When searching for historical treasures we don’t usually have treasure maps with a big “X.” So how do we find where historical places were located?
An example of a Lowell area place of historical importance is the Daniel de Marsac Fur Trading Post. His trading post was important because it bridged the time period of trading with the Odawa native people, and the American settlers. We say Lowell was established in 1831 because that is the year Marsac built his cabin as a permanent trading post. Later he also platted part of what was to become Lowell and named his town ‘Dansville.’ We look back knowing his trading post existed, but where was it? How do we find out? We start by finding information. Many times information we find has conflicts that need to be worked out, but first we find, then we evaluate.
Information can be found out in many different ways.
We read books and newspapers…
The older the information we can find, the better the chances that the authors were working with first or second hand information instead of something repeated and changed multiple times. Here in Lowell we have firsthand accounts of John S. Hooker, who came to Lowell as a child in the 1840’s. He actually worked for Daniel de Marsac at the trading post and later purchased it.
We find historical records…
Historical records indicate that the Marsac trading post operated from around 1831 – 1857, on the south side of the Grand River, just across from the mouth of the Flat River.

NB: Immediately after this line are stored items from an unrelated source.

Relaxed structures: amorphous Ti73Nb27 oxide

A learned potential made each cell by melting and quenching, and DFT then relaxed it at 0 K.

A cell of the glass, with its volume free (Nb8O66Ti23), relaxed in r2SCAN+rVV10:
97
Lattice="10.4539 0 0 0 10.4539 0 0 0 10.4539" pbc="T T T"
O 2.123 5.907 0.056
Ti 5.591 0.642 0.221
O 8.826 6.379 0.246
O 7.44 0.835 0.296
O 7.461 3.887 0.47
Ti 3.862 5.302 0.467
Ti 0.265 5.856 0.464
O 1.145 0.135 0.699
O 6.507 7.772 0.693
O 2.48 8.575 0.75
Ti 0.407 8.727 0.856
Nb 7.265 5.768 1.06
O 9.243 9.524 1.071
Ti 2.977 10.243 1.344
O 5.449 2.217 1.359
O 0.024 4.386 1.417
O 4.912 9.882 1.564
O 5.275 5.551 1.739
O 3.061 4.274 1.844
O 0.38 7.174 1.794
Nb 1.724 2.953 1.89
O 10.41 1.991 2.28
Ti 6.095 8.514 2.33
Ti 8.76 0.142 2.43
O 2.819 1.543 2.465
O 7.997 1.947 2.688
O 7.36 6.94 2.735
Ti 6.245 2.584 2.835
O 7.69 4.479 2.841
O 7.272 9.727 2.979
Nb 9.434 3.411 3.166
O 4.65 7.752 3.203
O 2.761 9.734 3.226
O 2.696 6.313 3.353
O 1.093 3.834 3.628
Ti 4.569 5.759 3.576
O 9.988 9.904 3.596
O 5.4 1.248 3.808
O 5.286 3.914 3.834
O 9.658 5.394 3.924
Ti 2.795 8.066 4.034
Ti 3.708 0.838 4.199
Ti 1.029 5.621 4.295
Nb 7.826 6.097 4.465
O 0.978 7.637 4.5
O 9.15 2.734 4.844
O 5.888 6.263 4.81
O 8.667 7.611 5.025
O 3.313 2.347 5.186
O 3.622 5.041 5.234
Nb 10.164 9.057 5.291
Ti 4.708 3.421 5.528
O 3.857 10.226 5.641
O 3.483 7.687 5.655
O 7.663 4.604 5.809
O 0.953 5.379 6.041
O 1.275 9.906 5.977
O 9.001 10.388 5.98
O 6.254 2.335 6.119
Ti 8.299 2.994 6.508
Nb 4.048 6.276 6.748
O 5.117 4.561 7.104
O 6.636 9.893 7.059
Ti 2.666 10.308 7.117
O 9.963 3.282 7.228
O 9.842 8.359 7.227
Ti 5.966 1.032 7.414
O 8.286 6.241 7.506
O 4.037 1.295 7.58
Ti 0.791 4.478 7.619
O 5.58 7.07 7.605
Ti 8.457 9.929 7.666
O 7.899 1.399 7.888
O 2.338 3.539 7.934
Ti 6.753 5.341 7.856
O 2.687 6.284 7.957
O 7.554 3.757 8.258
O 2.869 8.939 8.265
O 1.773 1.052 8.374
Ti 9.333 7.232 8.547
O 0.004 5.52 8.915
O 7.889 8.398 8.902
O 9.799 10.423 8.91
Nb 3.364 2.401 9.067
O 5.728 1.917 9.177
Ti 6.03 7.965 9.316
O 5.501 9.638 9.42
Ti 2.592 7.585 9.493
O 6.497 5.832 9.626
Ti 0.474 1.084 9.67
O 0.502 7.854 9.711
Nb 7.805 2.474 9.764
O 4.197 3.959 9.808
O 9.63 2.436 9.882
O 4.265 7.061 10.004
O 3.631 0.884 10.375
O 1.792 2.654 10.437

A cell of the glass, with its volume free (Nb8O66Ti23), relaxed in r2SCAN+rVV10:
97
Lattice="10.6059 0 0 0 10.6059 0 0 0 10.6059" pbc="T T T"
O 3.514 0.437 0.233
Ti 7.101 2.577 0.292
O 6.297 6.87 0.432
Nb 4.254 9.204 0.372
O 8.933 1.48 0.533
O 2.688 5.628 0.899
O 5.89 1.466 1.057
O 10.532 10.04 1.071
O 9 7.603 1.197
Ti 0.047 8.246 1.285
O 3.816 3.36 1.501
O 7.918 3.698 1.58
Ti 7.236 7.979 1.606
O 5.535 9.221 1.721
O 7.827 9.9 1.667
Ti 3.847 1.651 1.806
O 2.924 8.754 1.766
Ti 9.338 0.387 2.047
Nb 3.328 4.979 2.541
Ti 6.475 0.345 2.583
O 2.269 1.386 2.638
O 10.259 2.046 2.747
O 4.681 6.188 2.877
O 7.841 1.391 3.025
O 0.631 8.19 3.013
Nb 8.969 3.522 3.117
O 9.883 5.185 3.246
O 7.04 7.388 3.238
O 4.894 1.399 3.366
O 1.765 3.985 3.38
Ti 2.698 8.186 3.429
O 2.233 6.312 3.691
O 9.51 10.067 3.788
Ti 1.209 2.213 3.892
O 4.317 3.875 4.032
O 6.511 10.065 4.217
O 4.358 8.423 4.322
Ti 5.658 6.824 4.403
O 1.999 9.586 4.439
O 7.879 3.529 4.537
Ti 0.706 5.273 4.45
Ti 0.115 8.947 4.759
O 10.566 3.404 4.914
Nb 4.455 2.442 5.093
O 6.478 5.417 5.093
Ti 8.112 10.382 5.117
O 0.16 7.115 5.17
O 2.553 2.101 5.265
O 0.548 0.901 5.376
O 4.094 0.395 5.637
O 8.576 1.386 5.71
Ti 5.173 9.5 5.719
O 6.585 8.013 5.827
Ti 2.201 0.185 6.023
O 4.379 6.439 5.986
O 9.009 9.003 5.966
Ti 7.371 4.336 6.191
O 5.918 2.796 6.305
O 1.221 5.298 6.315
Ti 10.034 2.166 6.422
O 1.066 9.072 6.541
O 6.585 10.559 6.642
O 3.709 3.735 6.764
O 8.353 6.012 6.814
Ti 0.958 7.272 6.941
O 9.067 3.748 7.092
Ti 7.838 7.79 7.117
O 4.363 8.889 7.178
O 0.968 2.851 7.485
Ti 4.399 7.046 7.586
Ti 2.029 4.175 7.668
O 2.417 0.463 7.818
O 6.556 4.515 7.874
O 2.492 6.956 7.948
O 9.845 1.049 7.983
O 10.15 7.095 8.016
Nb 5.007 3.415 8.174
O 6.291 7.132 8.239
Nb 9.553 5.212 8.389
Nb 6.741 0.031 8.526
O 7.943 9.227 8.466
O 4.886 1.543 8.562
O 4.464 5.448 8.877
O 1.045 5.161 9.008
O 3.142 3.237 9.115
Ti 2.942 1.398 9.245
O 7.481 1.615 9.212
O 8.259 5.727 9.511
Nb 10.089 1.818 9.64
O 9.716 3.599 9.591
Ti 6.272 5.812 9.574
O 5.557 9.769 9.668
Ti 2.258 6.454 9.913
O 3.712 7.764 9.963
O 1.252 1.605 10.095
O 6.033 3.814 10.119
O 0.997 7.518 10.497

A cell of the glass, with its volume free (Nb8O66Ti23), relaxed in r2SCAN+rVV10:
97
Lattice="10.6323 0 0 0 10.6323 0 0 0 10.6323" pbc="T T T"
O 3.763 0.895 0.271
O 6.783 3.306 0.285
O 7.149 6.118 0.331
O 10.237 6.985 0.389
O 5.27 8.242 0.433
O 7.868 8.841 0.602
O 6.056 0.936 0.805
Ti 7.674 1.764 1.016
O 9.865 2.046 1.124
O 3.548 6.176 1.141
Nb 3.664 7.988 1.353
O 2.104 2.74 1.487
Ti 0.234 3.62 1.475
O 10.44 10.143 1.562
O 9.542 4.891 1.667
O 4.657 2.607 1.842
Nb 7.154 4.929 1.841
Nb 3.501 4.312 1.87
O 1.484 5.118 1.939
Ti 4.304 0.781 2.145
O 1.59 7.788 2.147
Nb 0.142 6.438 2.239
Ti 8.479 9.371 2.233
O 2.987 9.883 2.203
O 5.387 4.909 2.253
O 8.164 0.594 2.394
O 7.642 3.099 2.647
O 9.546 7.914 2.714
Ti 10.096 1.158 2.911
Ti 1.257 9.533 2.916
O 4.488 7.902 3.148
O 5.485 10.514 3.218
O 1.266 0.761 3.343
O 0.333 3.01 3.262
O 7.615 5.972 3.301
O 7.299 8.552 3.428
O 3.029 3.946 3.662
O 9.751 10.079 3.843
O 3.687 1.423 3.863
Ti 1.997 2.431 4.022
O 10.272 6.174 4.104
Ti 5.621 8.836 4.149
Ti 8.696 7.117 4.335
Ti 7.797 2.634 4.454
O 9.393 1.669 4.558
O 1.525 8.989 4.659
O 7.101 0.583 5.011
Ti 5.178 1.014 4.99
O 8.477 4.098 5.125
O 6.1 2.829 5.246
Ti 8.824 10.585 5.486
O 8.683 8.681 5.562
O 4.709 9.93 5.59
O 1.764 2.253 5.823
O 6.085 7.984 5.849
O 8.284 6.462 6.19
O 10.611 0.046 6.314
O 4.395 1.708 6.518
Nb 1.401 9.16 6.529
O 8.634 1.695 6.804
Ti 8.733 4.765 6.822
O 10.31 3.66 7.009
O 3.081 8.206 6.969
Ti 0.05 1.795 7.104
Ti 7.659 8.028 7.125
Ti 4.788 8.716 7.118
Ti 3.077 2.869 7.243
Ti 5.95 3.001 7.172
O 2.244 4.625 7.153
O 0.26 7.984 7.243
O 7.832 9.965 7.49
O 4.592 3.976 7.612
O 7.311 4.176 7.648
O 2.007 10.511 7.819
O 1.472 2.599 8.313
O 9.799 5.623 8.296
O 6.081 7.857 8.323
Ti 8.036 0.896 8.367
Nb 0.871 4.64 8.376
O 4.675 10.018 8.439
O 6.38 1.822 8.642
O 9.997 1.245 8.711
O 8.427 7.641 8.815
O 3.629 1.923 8.912
O 1.374 6.361 9.095
Nb 10.382 7.381 9.245
Nb 3.112 10.395 9.366
O 10.512 9.292 9.561
Ti 2.262 2.489 10.226
O 0.852 3.854 10.228
Ti 6.877 7.73 10.185
O 8.348 0.657 10.261
O 1.415 0.809 10.274
O 2.806 8.86 10.347
Ti 10.299 0.218 10.385
Ti 5.165 2.33 10.421
O 3.786 3.73 10.539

We read the notes of researchers…
The site of the Marsac trading post was discovered in the fall of 1957 by Donald Peru, T.D. Thompson, Dr. Ruth Herrick, and Edmund P. Gibson, members of the Wright L. Coffinberry Chapter of the Michigan Archaeology Society. Using maps and historical clues, they found metal, ceramics, and glass about 9 inches below the surface. Further investigations uncovered indications of a pioneer dwelling including a former chimney. Items were found clearly indicating that this was a trading post site instead of simply a household site. Trade goods were found including items that would have been sold to American pioneers, not native Odawa. Over 56 different patterns of earthenware were found! Most of these patterns were from the Staffordshire China Co. and were made between 1830 and 1840.
The Marsac site was excavated a second time in the 1970’s by the Coffinberry Chapter, led by Dr. Richard Flanders, George Davis, and a crew from the Anthropology Department at Grand Valley State University (then College).
Unfortunately not all historic sites are found, but thanks to researchers and preservationists of the past, Lowell maps can put a big “X” on the Daniel de Marsac Trading Post Site. Note: This site is on private property.
The image above is a sketch made by John S. Hooker in 1916 of Daniel Marsac’s trading post which stood on the south side of Grand River facing the river. Its size was 16’x 26’. The logs were laid horizontally. Hooker also traded from this building.